|Laura Secord statue, Valiants Memorial, Ottawa (Photo credit: Wikipedia)|
Part 1 The Past
Laura Secord's husband James was wounded at the battle of Queenston Heights in 1812.
When he didn't turn up after the fighting was over she went to the battlefield and, as we say now - dragged his sorry ass home.
He was still recovering in May of 1813 when the Americans pushed the British forces, their Indian allies and the Canadian militia to Stoney Creek, (near Hamilton) after the Battle of Fort George.
The Yankee scoundrels then proceeded to occupy Niagara!
In late June the Secords overhead several American officers talking about an upcoming attack.
James Secord had taken a musket ball to the knee at Queenston Heights and still couldn't walk.
They decided that Laura would have to get the message to the British commander, Lieutenant James Fitzgibbon who was camped at Beaverdams, (near present day Thorold).
Early the next morning, June 22, 1813, Laura kissed her young children, (and probably her own ass), good-bye, pulled on a brown dress with an orange flower print and headed out.
She stayed off the main roads.
She knew that if the Americans caught her out after curfew she would be shot.
She passed through 30 km filled with wolves, rattlesnakes, disgruntled beavers and a variety of other interesting critters.
Somehow, she crossed Twelve Mile Creek which, although it isn't the mighty St.

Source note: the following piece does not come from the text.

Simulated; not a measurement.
{"formula": "CsRbHg2F8", "space_group": "I-4", "property": "refractive index and optical absorption", "method": {"name": "r²SCAN by independent particles, moved to HSE06's gap, without excitons, local fields, phonons or spin–orbit coupling", "program": "dft", "known_error": "We have no test on magnets, and in our tests on 54 other crystals with direct gaps over 1.2 eV, it missed the refractive index measured below the gap by 3% on average."}, "notes": ["The onsets share the error of HSE06's gap. We have no test on such magnets, and in our tests on 44 magnetic insulators of 3d metals HSE06 missed the measured gap by 0.7 eV on average.", "The remaining notes are on the crystal's structure and ground state.", "r²SCAN can choose the wrong magnetic order, or give one to a crystal that really has none."], "caution": "Some of these results are doubtful; see the notes after them.", "values": {"refractive_index_at_long_wavelengths": 1.76, "electronic_permittivity": 3.09, "refractive_index_at_589_nm": 2.04, "refractive_index_at_589_nm_by_polarisation": {"across c": 2.26, "along c": 1.52}, "birefringence_at_long_wavelengths": 0.374, "birefringence_at_589_nm": 0.745, "abbe_number": null, "onset_of_direct_absorption_at_1_per_μm_eV": 2.27, "onset_above_band_gap_eV": 0.16, "onset_of_direct_absorption_at_10_per_μm_eV": 2.3, "direct_absorption_at_589_nm_per_μm": 0, "efficiency_of_an_ideal_solar_cell_0.5_μm_thick_by_direct_absorption_percent": 7.4}, "structure": {"cell": {"a": 6.507, "c": 10.178}, "sites": [["Cs", "2a", 0, 0, 0], ["Rb", "2c", 0, 0.5, 0.25], ["Hg", "2b", 0, 0, 0.5], ["Hg", "2d", 0, 0.5, 0.75], ["F", "8g", 0.0616, 0.3088, 0.5002], ["F", "8g", 0.1127, 0.7952, 0.747]], "relaxed_in": "r²SCAN", "starting_structure": "a calculated one from the Alexandria database"}, "ground_state": {"method": "r²SCAN", "program": "dft", "energy_above_hull_meV_per_atom": 8, "magnetic_order": "antiferromagnetic"}, "notes_on_the_results": {"notes": ["Every transition is moved up by 1.29 eV, which makes the least direct gap 2.15 eV, as in HSE06. The band gap in HSE06 is 2.11 eV, and without phonons nothing is absorbed between the two.", "The transition across r²SCAN's least direct gap is forbidden or nearly so: its Kane energy 2|p|²/m is under 0.01 eV. The first transition at that point whose mean Kane energy is 1 eV or more lies 3.02 eV higher.", "Some polarisation reaches 1 per μm at 2.26 eV, but from 2.51 to 3.50 eV none does, and only at 3.57 eV do they all. By axis, it is first reached at 2.26 eV across c and 3.51 eV along c. In between, the strongest absorption falls back to 0.00 per μm, at 2.77 eV.", "Up to 9 eV, the mean ε₂, smoothed by 0.1 eV, has peaks of 2.8 at 2.4 eV, 2.7 at 4.1 eV and 7.8 at 5.1 eV.", "The mean index doesn't rise from 656 nm to 486, where it is 1.90 and 1.40, so it has no Abbe number.", "Sunlight (AM1.5G) offers 12.3 mA/cm² above the band gap of 2.11 eV, of which a film 500 nm thick on a mirror, with no reflection at its front, absorbs 4.5. With only the radiative loss of a perfect absorber with that gap, a film's efficiency would be 7.4%. That is as uncertain as the absorption near the edge.", "The shift exceeds the gap that it corrects, so the strength of the absorption near the edge is uncertain. Where that absorption is strong, the index is uncertain too, even at long wavelengths. In a magnet one shift for all transitions is crude, and those within an ion's own shell, which colour many such crystals, are missing. If p, d or f levels of Hg form a band edge, spin–orbit coupling mixes them, which can brighten a weak or forbidden transition, though not one that parity forbids, and can shrink the spread between polarisations.", "The order of its spins splits polarisations that the given structure makes alike, so the spread of the onsets is unsure, and the birefringence may owe something to that order.", "A weaker band lies below the main absorption, and the onset at 1 per μm may be either's.", "The remaining notes are on the crystal's structure and ground state.", "At its size, the gap in r²SCAN is typically 20 to 40% too narrow, by our tests, and can be under half the real one."]}, "run_times": {"this_property": ["HSE06 single point with band energies (24 atoms, 18 k-points, bands at 6 k-points, spin-polarised): 99 s on 16 vCPUs (Intel Xeon).", "r²SCAN single point with independent-particle optics (24 atoms, 108 k-points, 200 bands, k·p interpolation between the k-points, spin-polarised): 4.1 min on 16 vCPUs (Intel Xeon).", "r²SCAN single point with independent-particle optics (24 atoms, 108 k-points, 1 k-point for the optics, 33 empty bands, spin-polarised): 49 s on 16 vCPUs (AMD EPYC).", "Together these used 1.8 vCPU-hours."]}}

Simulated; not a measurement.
{"formula": "K3EuF7", "space_group": "Cm", "property": "magnetic ordering temperature, exchange couplings and magnons", "method": {"name": "r²SCAN+U (U = 5.4 eV on Eu) linear response, with a classical Monte Carlo", "program": "The DFT code and UppASD 6.0.2", "known_error": "Our tests had too few crystals with such spins to give its error."}, "notes": ["In our tests on weakly coupled magnets, this response put near neighbours' couplings up to 4 meV too far in favour of the calculated order, which can be more than europium's whole coupling in a salt.", "The spins are turned slightly, with all the electrons free to relax, and the energy is mapped on E = −Σ J e·e over pairs of unit vectors, so a positive J favours parallel spins.", "The response is on a k-mesh of 441 points, with 122 empty bands and a smearing of 0.1 eV.", "The Curie–Weiss temperature is much rougher than an ordering temperature, and can have the wrong sign where couplings compete.", "An element's sites are numbered as they come in the structure.", "The remaining notes are on the crystal's structure and ground state.", "r²SCAN puts Eu's filled 4f levels too high, which narrows the gap of a compound of divalent Eu or closes it, and its volume can be 5% too small. It also binds trivalent Eu too weakly, by about 0.6 eV for each Eu atom beyond its usual error, in our test against measurement.", "Beside the open 4f shell of trivalent Ce, Eu or Yb, the gap in r²SCAN usually opens at the 4f levels, and was 4 to 8 times too narrow in our tests on five oxides.", "r²SCAN can choose the wrong magnetic order, or give one to a crystal that really has none."], "caution": "The crystal's structure or ground state is in some doubt; see the notes after the results.", "structure": {"cell": {"a": 8.701, "b": 8.171, "c": 7.1, "beta": 125.4}, "sites": [["K", "2a", 0, 0, 0], ["K", "4b", -0.0012, 0.2661, 0.521], ["Eu", "2a", 0.4561, 0, 0.9872], ["F", "2a", 0.1362, 0, 0.7584], ["F", "2a", 0.3626, 0, 0.2225], ["F", "2a", 0.6452, 0, 0.8752], ["F", "4b", 0.1223, 0.3081, 0.2377], ["F", "4b", 0.3629, 0.2167, 0.7669]], "relaxed_in": "r²SCAN", "starting_structure": "a calculated one from the Alexandria database"}, "values": {"curie_temperature_K": null}, "ground_state": {"method": "r²SCAN", "program": "dft", "energy_above_hull_meV_per_atom": 15, "magnetic_order": "ferromagnetic"}, "notes_on_the_results": {"notes": ["None of the figures below is given as a value, since its Eu has the moment of the trivalent ion, whose real orbital moment cancels its spin, so that the real crystal may lack the model's spins on Eu.", "Since this calculation closes the gap, none of the figures below is given as a value.", "In this calculation it is a metal, although the ground state has a gap, so what follows are a metal's couplings and may be far from the insulator's. Its spins are Eu 5.00 μB, with what they induce around them. The moments on F1 (0.14 μB), F2 (0.12 μB), F4 (0.14 μB) and F5 (0.15 μB) count as induced, and not as spins.", "The chief couplings in meV, each with the first atom's number of such neighbours: Eu–Eu +2.03 (4 at 5.97 Å), +0.96 (4 at 7.09 Å), +0.18 (2 at 7.09 Å), +0.31 (2 at 7.39 Å), +0.24 (2 at 8.17 Å), +0.15 (2 at 8.70 Å).", "All of one atom's couplings add up to: Eu +14.0 meV. The model fades them out between 7 and 14 Å, and each sum is of the faded ones, though the chief couplings are given whole.", "In the model this order is stable against every small turn, so no spiral, canting or other order lies lower.", "In a classical Monte Carlo (UppASD) it orders at 42 K, against 54 K in mean field. The Curie–Weiss temperature is +54 K.", "Magnons, by UppASD's linear spin-wave theory without anisotropy: their band is 9.6 meV wide, and the stiffness D of ħω = Dq² is 41 meV Å², the geometric mean of three principal values that run from 33 to 50. That is an exchange stiffness A of 0.40 pJ/m. The higher magnons would be broadened by the electrons' spin flips.", "The remaining notes are on the crystal's structure and ground state.", "Its Eu has a moment of about 6 μB, which marks it as trivalent, or nearly so. The real trivalent ion has no moment in its ground state, since its orbital moment, which is left out here, cancels its spin. r²SCAN also puts its one empty majority-spin 4f level at or just above the Fermi level, which closes any real gap or makes it far too narrow."]}, "run_times": {"this_property": ["r²SCAN+U single point (11 atoms, 75 k-points, spin-polarised, light settings): 63 s on 4 vCPUs (Intel Xeon).", "r²SCAN+U single point with exchange couplings (11 atoms, 441 k-points, spin-polarised): 22 min on 16 vCPUs (Intel Xeon).", "UppASD, classical Heisenberg Monte Carlo temperature scan with the model's ground state and spin waves (1 spin and 29 couplings per cell, supercells of some thousands of spins): 20 s on 16 vCPUs (Intel Xeon).", "Together these used 6.0 vCPU-hours."]}}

Lawrence River, isn't exactly a babbling brook either .
Eventually, tired, dirty and shoeless, she stumbled into an Indian camp.
She spoke enough Iroquois to make herself understood and the surprised warriors led her to Lieutenant Fitzgibbon.
Thanks to her, Fitzgibbon and his men were ready when the attack came.
The Americans retreated to their side of the Niagara River.
But they didn't take it well.
In retaliation they spent the next 200 years building really cool shopping malls all along the border.